Filesystem-safe sanitisation¶
/,:,*,?,",<,>,|all replaced with_R.E.M.trailing dots preserved (single-letter acronyms — distinct from disc-marker(1).)- NFC unicode normalisation
- ≤180-byte component cap (some filesystems cap at 255; we leave headroom)
Smart quotes / em-dashes (Sting 1984–1994): preserved verbatim.
Filename collisions¶
Two tracks with same track-no + title in one album → auto-suffix (2), (3). Reserves the FINAL filename, not just the planned one, so a third track titled Same (2) chains to (3) rather than colliding with the auto-renamed second.
Output dir collisions¶
Two source albums normalising to the same output path → skip second + warn in the summary. Surfaces in --dry-run too. Reservation happens BEFORE encode so dry-run and real-run agree on what would happen.
Source-side dedupe¶
Some rip groups ship every track twice under different filename conventions:
Match on (disc_no, track_no, title.casefold(), artist.casefold()) + duration within 0.5s. Without the duration check, a remix and its original at the same track_no would falsely dedupe; with it, only true duplicates collapse.
Atomic per-album writes¶
Hidden .staging sibling dir, swap on success, no half-replaced albums on mid-encode failure. Per-track failures caught at thread level, propagate to album-level error (album fails in summary, CLI exits non-zero, prior album content preserved by atomic swap).
Cover corruption¶
_measure returns (0, 0) on Pillow failure → candidate dropped from the picker. cover.normalize() exception → fall through to next-best candidate. CAA HTTP 5xx (Internet Archive CDN flaky) → caught + warning + fall back to local cover. Don't crash the album.
Lossy → lossy guard¶
--format aac/mp3 against an MP3/OGG source falls back to ALAC for that track unless --allow-lossy-recompress. AUTO never triggers this since MP3 explicitly transcodes to AAC by design.

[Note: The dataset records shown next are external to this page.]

First-principles data

Compound & System & Method & Remark & Bond dissociation energy at 0 K [eV] \\
\hline
gas-phase dissociation OMCTS → C7H21O4Si4 (SMILES C[Si]1O[Si](C)(C)O[Si](C)(C)O[Si](C)(C)O1) + CH3 & parent molecule: octamethylcyclotetrasiloxane & PBE0-D3(BJ)//ωB97X-D3(BJ) & not checked against measurements & 3.96 \\
the gas-phase dissociation RhHCl → RhH + Cl & - & ωB97M-V//ωB97X-D3(BJ) & not checked against measurements & 3.21 \\
gas-phase dissociation SeEtF → SeEt + F & - & ωB97M-V//ωB97X-D3(BJ) & not checked against measurements & 3.48 \\
reaction CrOBr$_2$(g) → CrOBr(g) + Br(g) & - & ωB97M-V//ωB97X-D3(BJ) & not checked against measurements & 2.84 \\
gas-phase dissociation MnMe(CO)2 → Mn(CO)2 + CH3 & - & r²SCAN-D4//ωB97X-D3(BJ) & not checked against measurements & 1.56 \\
gas-phase dissociation HNsBu2 → CH3CH2CH(CH3)NH + CH3CHCH2CH3 & parent molecule: di-sec-butylamine & ωB97M-V//ωB97X-D3(BJ) & not checked against measurements & 3.43 \\
the gas-phase dissociation Mg(NEtMe)(OH) → Mg(OH) + NEtMe & - & CCSD(T)//ωB97X-D3(BJ) & not checked against measurements & 3.01 \\
reaction SiH$_2$Br$_2$(g) → SiH$_2$Br(g) + Br(g) & - & CCSD(T)//ωB97X-D3(BJ) & not checked against measurements & 3.90 \\
gas-phase dissociation SnHMe3 → SnHMe2 + CH3 & - & PBE0-D3(BJ)//ωB97X-D3(BJ) & not checked against measurements & 2.87 \\
unimolecular gas-phase decomposition of InCl$_2$(NH$_2$) to InCl$_2$ + NH$_2$ & - & B2GP-PLYP-D3(BJ)//ωB97X-D3(BJ) & not checked against measurements & 2.88 \\
gas-phase dissociation MgH(OiPr) → Mg(OiPr) + H & - & B2GP-PLYP-D3(BJ)//ωB97X-D3(BJ) & not checked against measurements & 2.84 \\
the gas-phase dissociation HC3N → C2H + CN & parent molecule: cyanoacetylene & PBE0-D3(BJ)//ωB97X-D3(BJ) & not checked against measurements & 6.82 \\
the gas-phase dissociation WOF → WF + O & - & B2GP-PLYP-D3(BJ)//ωB97X-D3(BJ) & not checked against measurements & 7.96 \\
gas-phase dissociation RuCpH → RuCp + H & - & ωB97M-V//ωB97X-D3(BJ) & not checked against measurements & 3.16 \\
reaction NbO$_2$Br(g) → NbO$_2$(g) + Br(g) & - & B2GP-PLYP-D3(BJ)//ωB97X-D3(BJ) & not checked against measurements & 4.10 \\
unimolecular gas-phase decomposition of RuO(OH) to RuO + OH & - & CCSD(T)//ωB97X-D3(BJ) & not checked against measurements; some of this molecule's thresholds have a large triples correction; a ground state's spin is unsure & 3.96 \\
unimolecular gas-phase decomposition of Ta(SiH$_3$)Cl$_4$ to TaCl$_4$ + SiH$_3$ & - & ωB97M-V//ωB97X-D3(BJ) & not checked against measurements & 1.85 \\
gas-phase dissociation MoO(OMe)2 → MoO(OMe) + OCH3 & - & CCSD(T)//ωB97X-D3(BJ) & not checked against measurements; some of this molecule's thresholds have a large triples correction; a ground state's spin is unsure & 4.00 \\
the gas-phase dissociation Rh(Me-amd)(C2H4) → Rh(Me-amd) + C2H4 & Me-amd: N,N'-dimethylacetamidinato & r²SCAN-D4//ωB97X-D3(BJ) & not checked against measurements; a ground state's spin is unsure & 2.26 \\
unimolecular gas-phase decomposition of Co(CO)$_2$(NO)(OH$_2$) to Co(CO)(NO)(OH$_2$) + CO & - & B2GP-PLYP-D3(BJ)//ωB97X-D3(BJ) & not checked against measurements & 1.53 \\
the gas-phase dissociation GaMe2(NHtBu) → GaMe2 + NHtBu & - & PBE0-D3(BJ)//ωB97X-D3(BJ) & not checked against measurements & 3.55 \\
reaction TiCl$_2$Br(g) → TiCl$_2$(g) + Br(g) & - & B2GP-PLYP-D3(BJ)//ωB97X-D3(BJ) & not checked against measurements & 3.83 \\
the gas-phase dissociation VCl → V + Cl & - & B2GP-PLYP-D3(BJ)//ωB97X-D3(BJ) & not checked against measurements; a ground state's spin is unsure & 4.18 \\
unimolecular gas-phase decomposition of GaF(OH) to GaF + OH & - & CCSD(T)//ωB97X-D3(BJ) & not checked against measurements & 1.90 \\
gas-phase dissociation ZrCpH2 → ZrCpH + H & - & r²SCAN-D4//ωB97X-D3(BJ) & not checked against measurements & 2.86 \\
gas-phase dissociation Mo(PhEt)(CO)3 → Mo(PhEt)(CO)2 + CO & PhEt: ethylbenzene & ωB97M-V//ωB97X-D3(BJ) & not checked against measurements & 2.08 \\
gas-phase dissociation YCl2(NEtMe) → YCl(NEtMe) + Cl & - & r²SCAN-D4//ωB97X-D3(BJ) & not checked against measurements & 5.35 \\
reaction MoBr$_5$(g) → MoBr$_4$(g) + Br(g) & - & r²SCAN-D4//ωB97X-D3(BJ) & not checked against measurements & 1.42 \\
the gas-phase dissociation TiClBr3 → TiBr3 + Cl & - & CCSD(T)//ωB97X-D3(BJ) & not checked against measurements; some of this molecule's thresholds have a large triples correction & 4.01 \\
the gas-phase dissociation WF5(NEt2) → WF4(NEt2) + F & - & ωB97M-V//ωB97X-D3(BJ) & not checked against measurements & 4.35 \\
gas-phase dissociation AlHMe → AlH + CH3 & - & ωB97M-V//ωB97X-D3(BJ) & not checked against measurements & 1.84 \\
reaction Mg(CF$_3$)Cl(g) → Mg(CF$_3$)(g) + Cl(g) & - & PBE0-D3(BJ)//ωB97X-D3(BJ) & not checked against measurements & 4.60 \\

First-principles data

Calculations on ZrBeSi (space group P6<sub>3</sub>/mmc, no. 194) (+0.75% biaxial strain in the (10-10) plane) with DFT (r2SCAN) yield a lowest Γ-point phonon frequency excluding acoustic modes (imaginary reported as negative) of 176.9 cm-1. With PET-OMAD-S+D3(BJ) (machine-learned potential), we obtain for Zr<sub>2</sub>SiN<sub>4</sub> (space group I-42d, no. 122) a lowest Γ-point phonon frequency excluding acoustic modes (imaginary reported as negative) of 129.6 cm-1. With vdW-DF-cx, we obtain for SiSn (space group P6<sub>3</sub>mc, no. 186) a lowest Γ-point phonon frequency excluding acoustic modes (imaginary reported as negative) of 41.73 cm-1. Calculations on MgZnO2 (space group P4/mmm) (+3% biaxial strain in the (001) plane) with rigid-ion Morse (force field) yield a lowest Γ-point phonon frequency excluding acoustic modes (imaginary reported as negative) of 159.3 cm-1. With DFT (PBEsol), we obtain for Sn<sub>4</sub>Ge<sub>3</sub>Si<sub>3</sub> (space group Imm2, no. 44) (+1.5% uniaxial strain along [001]) a computed energy gap of 0.0 eV. Calculations on a two-dimensional (2D) nanosheet of WMoS<sub>2</sub>Te<sub>2</sub> (+4.8% biaxial strain in its plane) with HSE06@PBE yield a valence band maximum below the vacuum level of 5.2 eV. With revPBE, we obtain for cadmium (space group I4/mmm, no. 139) a cell volume per atom of 24 Å³ per atom. Measurements on Cd (P63/mmc) find a volume of 21.59 Å³/atom (diffraction). Calculations on cubic indium nitride (-2% biaxial strain in the (001) plane) with GFN1-xTB (tight binding) (remark: without LO-TO splitting) yield a top zone-centre optical mode of 434 cm-1. As measured, InN (F-43m) has a highest zone-centre phonon of 457 cm⁻¹ (film, Raman scattering). With DFT (PBEsol), we obtain for Pb4C3Ge (space group P-4m2) (-1% biaxial strain in the (001) plane) a cell volume per atom of 21 Å³ per atom. With hybrid DFT (HSE06), we obtain for TiPtS<sub>4</sub> (space group P2/m, no. 10) a computed lowest direct bandgap of 0.983 eV. Calculations on Ti<sub>2</sub>NbN<sub>3</sub> (space group P-3m1, no. 164) (on the lattice of Zr2NbN3) with PW91 yield a density of states within about 0.2 eV of the Fermi energy of 0.568 states/eV per atom. Calculations on Sn3STe2 (space group P-3m1) (+1% uniaxial strain along [0001]) with DFT (PBEsol) yield a cell parameter a of 4.314 Å, a unit-cell parameter c of 10.60 Å, a mass density of 6.255 g/cm³, an average nearest-neighbor distance of 3.020 Å, a minimum first-shell distance around Sn of 2.911 Å and a longest center-to-vertex distance in the Sn coordination polyhedron of 3.132 Å. Calculations on Cs4Au6S5 (space group P31m) with hybrid DFT (HSE06) yield a computed lowest direct bandgap of 3.238 eV. With DFT (r2SCAN), we obtain for Mn2HgPb (space group P4/mmm) (remark: not the ground state) a net magnetic moment μ of 2.1 μB per atom. With DFT (PBE), we obtain for W2GeSi3 (space group I41md) a computed energy gap of 0.0 eV. With PET-OMat-S (machine-learned potential), we obtain for ZrTi3NbN5 (space group I4mm) (+3% biaxial strain in the (001) plane, other dimensions held) an E<sub>strained</sub> − E<sub>unstrained</sub> of 34.27 meV per atom and a mean in-plane stress (negative in compression) of 16.10 GPa. Calculations on lithium niobate (space group Amm2, no. 38) with DFT (r2SCAN) yield a formation energy per atom of -2.7 eV atom⁻¹. Experiment gives LiNbO3 (hexagonal, R3c) a formation enthalpy of -1365.2 kJ/mol (298 K). With PBE0, we obtain for cadmium metavanadate (space group C2/m, no. 12) a computed lowest direct bandgap of 4.804 eV. Calculations on HfSSe (space group P-6m2, no. 187) with vdW-DF-cx (remark: doubtful: it includes the strain energy of another functional's geometry) yield a formation energy per atom of -1.3 eV atom⁻¹. Calculations on zinc-blende GaSb (space group F-43m) (-1.5% uniaxial strain along [111]) with DFT (PBEsol) (remark: without LO-TO splitting) yield a top zone-centre optical mode of 226 cm-1. Experiment gives GaSb (F-43m) a highest zone-centre phonon of 226 cm⁻¹ (by Raman scattering, on a bulk sample). With DFT-LDA, we obtain for IrCoAl<sub>2</sub> (space group Fm-3m, no. 225) (-1% uniaxial strain along [111]) a density of states within about 0.2 eV of the Fermi energy of 0.395 states/eV per atom and a Fermi-surface average of v<sub>F</sub> of 3.676 10⁵ m/s. With PET-MAD-S 1.6 (machine-learned potential), we obtain for YScGaN3 (space group P3m1) (+2% uniaxial strain along [11-20], other dimensions held) an E<sub>strained</sub> − E<sub>unstrained</sub> of 4.943 meV per atom and a uniaxial stress (tension positive) of 6.497 GPa. Calculations on AlNbC2 (space group P63mc) with DFT (PBEsol) (remark: doubtful: the gap is so narrow that the bands may be inverted) yield an effective mass of electrons of 0.36 m_0. With DFT (r2SCAN), we obtain for In3P2As (space group Pmn21) a cell volume per atom of 27 Å³ per atom.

MP3-in-MP4 deliberately avoided¶
When a source MP3 is processed under --format auto, the output is transcoded to AAC rather than stream-copied into an .m4a container. MP3-in-MP4 is a valid combination per the MP4 spec and mutagen reads its tags fine, but Finder / Music.app's metadata pipeline shortcuts based on the codec field and won't display tags reliably. Transcoding loses a tiny amount of audio fidelity (transparent on Bluetooth playback) in exchange for a tag schema every consumer can read.
Cases the pipeline does NOT handle (deliberate)¶
"Radio Show -" pseudo-artists¶
Some rips deliberately tag the album_artist as a programme rather than a person — Armin van Buuren's A State Of Trance weekly show ships with album_artist = "Radio Show - A State Of Trance" on every episode. We trust the tag; episodes land under output/Radio Show - A State Of Trance/2025 - A State Of Trance 1254 (...)/ rather than mixed into Armin van Buuren/.
This is the right default — keeps weekly shows from polluting the main artist library — but means searching for the actual artist won't find them. Workarounds: re-tag source files, or future --artist-override flag.
Classical-style compilations¶
Best Of/ wrapper folder with one sub-folder per composer — each containing tracks tagged only with the composer name, no ALBUM tag — produces one output album per composer-folder, not a single merged "Various Artists" comp. Tried merging once; concluded per-composer artist folders were the better default.